Great War Commands: Historical Perspectives on Canadian Army Leadership, 1914-1918, brings together Canada's leading military historians of the First World War to conduct the first ever in-depth study of the senior leadership of the CEF. Although by no means exhaustive, this book presents major contribution to broadening the current understanding of how the CEF was led and why it performed as it did both at home and on the battlefields of the western front.


Great War Commands: Historical Perspectives on Canadian Army Leadership 1914-1918
Edited By Andrew B. Godefroy - Canadian Defence Academy Press

Chapter 1 The Advent of the Set-Piece Attack:
Major-General Arthur Currie and the Battle of Mount Sorrel, 2-13 June 1916
Andrew B. Godefroy

Chapter 2 "A Leap in the Dark" - Intelligence and the Struggle for the St. Eloi Craters:
Reassessing the Role of Major-General Richard Turner
David Campbell

Chapter 3 "A Bonny Fighter & a Born Leader":
A Portrait of Sir Archibald Cameron Macdonell, KCB, CMG, DSO
Ian Macpherson McCulloch

Chapter 4 "A Brutal Soul-Destroying Business":
Brigadier-General F.O.W. Loomis and the Question of "Impersonal Generalship"
David R. O'Keefe

Chapter 5 Major-General David Watson:
A Critical Appraisal of Canadian Generalship in the Great War
Patrick Brennan

Chapter 6 Leadership and Innovation:
Andrew McNaughton and the Counter-Battery Staff Office
Paul Dickson

Chapter 7 Lieutenant-Colonels Glen Campbell and Andrew T. Thompson and the Evolution of Native Canadian Participation during the First World War
Timothy C. Winegard

Chapter 8 Creating Combat Leaders in the Canadian Corps:
The Experiences of Lieutenant-Colonel Agar Adamson
Tod Strickland
 
Excellent: I'll have to dig into it as soon as I can.

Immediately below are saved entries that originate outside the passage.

Simulation summary

ruthenium (Ru) [P63/mmc, #194], Cu_Ru at the (0001) I1 stacking fault | r2SCAN (remark: this method missed its lab check; the reference site may not be converged) | change in fault energy per 1% of sites, estimated for a dilute random solid solution -12.8 mJ/m²
a stack of Al2O3 on cation-terminated In0.5Ga0.5As(001), interface 2, the lower cation-terminated (001) face of In0.5Ga0.5As against Al2O3 | HSE06 (remark: one small model of the interface; the alloy is an ordered stand-in; this method missed its lab check) | VBO, In0.5Ga0.5As relative to a-Al2O3, Ev(In0.5Ga0.5As) − Ev(a-Al2O3) 1.93 eV | conduction band offset (CBO) of amorphous Al2O3 relative to In0.5Ga0.5As, positive if the amorphous Al2O3 CBM is higher 2.99 eV
gas-phase bond fission of Mo(O)HCl yielding MoHCl + O | ωB97M-V//ωB97X-D3(BJ) (remark: not checked against measurements) | 0 K bond dissociation energy 6.52 eV
freestanding (-111)-oriented monoclinic HfO2 (P21/c) thin film with a thickness of 5 cation layers, 2 N substituted for 3 O, 1× per 44 Å² surface cell on each side | r2SCAN+rVV10 (remark: not checked against measurements) | effective coordination number in cation layer 1 from the surface, averaged over both faces 5.5 | effective coordination number in cation layer 2 from the surface, averaged over both faces 6.8 | effective coordination number in cation layer 3 from the surface, averaged over both faces 6.7
180° wall between polar domains on the (31-40) plane of wurtzite ZnS, IDB* structure, kink-kink separation 3.5 cells, kink-mediated wall motion using the existing kinks, ε_biax = +2% (⊥ polar axis) | PBEsol (remark: not checked against measurements) | DW energy 146.3 mJ/m² | domain-wall migration barrier per unit area 58.3 mJ/m² | polarization difference across the domain wall 122.8 μC/cm²
the reaction Al(CH3)Br2* → Al(CH3)Br* + Br* on Al-terminated γ-TiAl(110) | harmonic transition-state theory on optB88-vdW//rev-vdW-DF2 (remark: the same calculation in rev-vdW-DF2 missed its lab check on barriers) | log10 k_fwd (s⁻¹) at 200 °C 11.4 | log10 k_fwd (s⁻¹) at 300 °C 11.6 | log10 k_fwd (s⁻¹) at 400 °C 11.8 | log10 of the reverse rate coefficient in s⁻¹ per surface site at 300 °C, for unit coverages of the reacting species 12.1 | log10 of the reactive sticking coefficient at 300 °C 0.0
dissociation of adsorbed CHC into adsorbed C2 and H on Pt(111) | RPBE//rev-vdW-DF2 | reaction barrier measured from the adsorbed reactant 1.62 eV
bare TiN(100), reaction Ru(EtCp)2 → C14H17Ru* + H* (by C-H scission, on the surface's metal atoms; Ru(EtCp)2 = bis(ethylcyclopentadienyl)ruthenium) at a full inhibitor layer of N,N-dimethylaniline (bound by PhNMe2 → C8H10N* + ½ H2; 2.2 per nm²), less one molecule per cell,, 1.78 nm² cell, gas at 10 Pa | transition-state theory on r2SCAN+rVV10 (remark: not checked against measurements; a higher saddle may lie on the way; an unconfirmed saddle; its electronic state is in doubt; with estimated vibrations) | Arrhenius activation energy at 250 °C, relative to the adsorbed state 2.38 eV | lg(A/s⁻¹) for the forward reaction of the adsorbed reactant, T = 250 °C 13.5 | log10 of the first-order rate constant for reaction of the adsorbed species, in s⁻¹, at 250 °C -9.4 | log10 of the rate constant of the reverse reaction in s⁻¹ at 250 °C 6.2 | lg of the reactive collision probability at the surface at 250 °C -15.6
cubic calcium fluoride, H in an interstitial position (H_i), charge state +1 | r2SCAN (remark: such values missed their lab check, which had only other elements) | initial-state F 1s core-level binding-energy shift relative to the perfect crystal, averaged over 2 atoms 1.1 Å from the defect center 2.58 eV | initial-state Ca 2p core-level binding-energy shift relative to the perfect crystal, averaged over 2 atoms 2.3 Å from the defect center 0.74 eV | initial-state F 1s core-level binding-energy shift relative to the perfect crystal, averaged over 8 atoms 3.0 Å from the defect center 0.60 eV | initial-state Ca 2p core-level binding-energy shift relative to the perfect crystal, averaged over 3 atoms 3.4 Å from the defect center 0.61 eV | initial-state F 1s core-level binding-energy shift relative to the perfect crystal, averaged over 4 atoms 4.2 Å from the defect center 0.69 eV
an isolated pair of neutral Na and Cu atoms, lowest electronic state found, head-on collision, by centre-of-mass energy | scalar-relativistic ωB97M-V (remark: not checked against measurements) | classical turning point at 1 eV 1.724 Å | classical turning point at 3 eV 1.573 Å | classical turning point at 10 eV 1.332 Å | classical turning point at 30 eV 1.101 Å | classical turning point at 100 eV 0.860 Å | classical turning point at 300 eV 0.634 Å
amorphous InGaZnO4 of low density (4.75 g/cm³), Zn atom (bonded to 4 O at 1.94 to 2.11 Å), defect-free, quenched sample 6 | r2SCAN with semicore states (remark: such values missed their lab check; a learned potential made the glass; the sign means little, as η is near 1) | nuclear quadrupole coupling constant C_Q of ⁶⁷Zn 22.7 MHz
gaseous NiBr, name: nickel monobromide | PBE0-D3(BJ)//ωB97X-D3(BJ) (remark: not checked against measurements; the double hybrid and the other functionals disagree; a ground state's spin is unsure) | adiabatic electron affinity (EA_a) 1.44 eV
SiHN(CH3)2* → SiN(CH3)2* + H* step on the Si-terminated RhSi(011) slab (MnP prototype, axes b < a < c) | r2SCAN+rVV10//rev-vdW-DF2 (remark: not checked against measurements) | reaction energy E_rxn, non-interacting separate adsorbates 0.50 eV
electron-induced heterolytic cleavage C2F3 → CF2C⁺ + F⁻ in the gas phase, parent molecule: trifluorovinyl radical | B2GP-PLYP-D3(BJ)//ωB97X-D3(BJ) (remark: not checked against measurements) | thermochemical threshold Eth(0 K) 11.88 eV
non-crystalline In–Ga–Zn oxide with [In]:[Ga]:[Zn] = 1:1:4, O atom (bonded to 1 Ga and 2 Zn; 2.92 Å from the defect) at interstitial H (charge -1; as H on metal; nearest metals Zn at 1.7 Å, In at 1.8 Å, Zn at 2.6 Å, Ga at 3.2 Å and Zn at 3.2 Å) | HSE06 on r2SCAN geometries (remark: such values missed their lab check; a learned potential made the glass; usually not the lowest form at this charge) | oxygen-17 quadrupolar coupling C_Q 5.36 MHz
non-crystalline In–Ga–Zn oxide with [In]:[Ga]:[Zn] = 4:2:3, O atom (bonded to 1 In, 1 Ga and 1 Zn at 1.83 to 2.18 Å), sample 3, generated by quenching, no defect introduced | LAK on r2SCAN geometries (remark: such values missed their lab check; a learned potential made the glass) | oxygen-17 quadrupolar coupling C_Q 3.20 MHz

What really never ceases to me is that from a tiny Permanent Force of one battalion of infantry, one each of Dragoons and Horse, and a few field batteries, and a Militia that was not much more than an armed social club (check the 1910 Gwatkin Report), we put not just a Brigade, nor a Division, but a Corps into a very bloody and intense war, and did damned well. We fought beside, and against, much larger and more powerful armies that had been in the game for centuries, but we had very little to be ashamed of. In artillery work, and in the set-piece attack, we were certainly a force to be reckoned with.

Too bad so many Canadians know absolutely nothing of this.

Cheers
 
Something to be very proud of:
"...the Canadian Expeditionary Force (CEF) and its decisively lethal Canadian Corps, an ably-led and well-supported combat formation that was often unmatched for success on the western front."
 
pbi said:
Excellent: I'll have to dig into it as soon as I can.


What really never ceases to me is that from a tiny Permanent Force of one battalion of infantry, one each of Dragoons and Horse, and a few field batteries, and a Militia that was not much more than an armed social club (check the 1910 Gwatkin Report), we put not just a Brigade, nor a Division, but a Corps into a very bloody and intense war, and did damned well.

A somewhat knowledgable guess is that maybe 50% of the first contingent had significant military experience.  A large number of former British soldiers were in the militia and the first contingent.  I would guess that somewhat less than half were raw recruits.  The CEF was pretty much strictly a militia show as Sam Hughes intended.  At the first opportunity he sent the RCR to Bermuda, only returning to be part of the 3rd Division.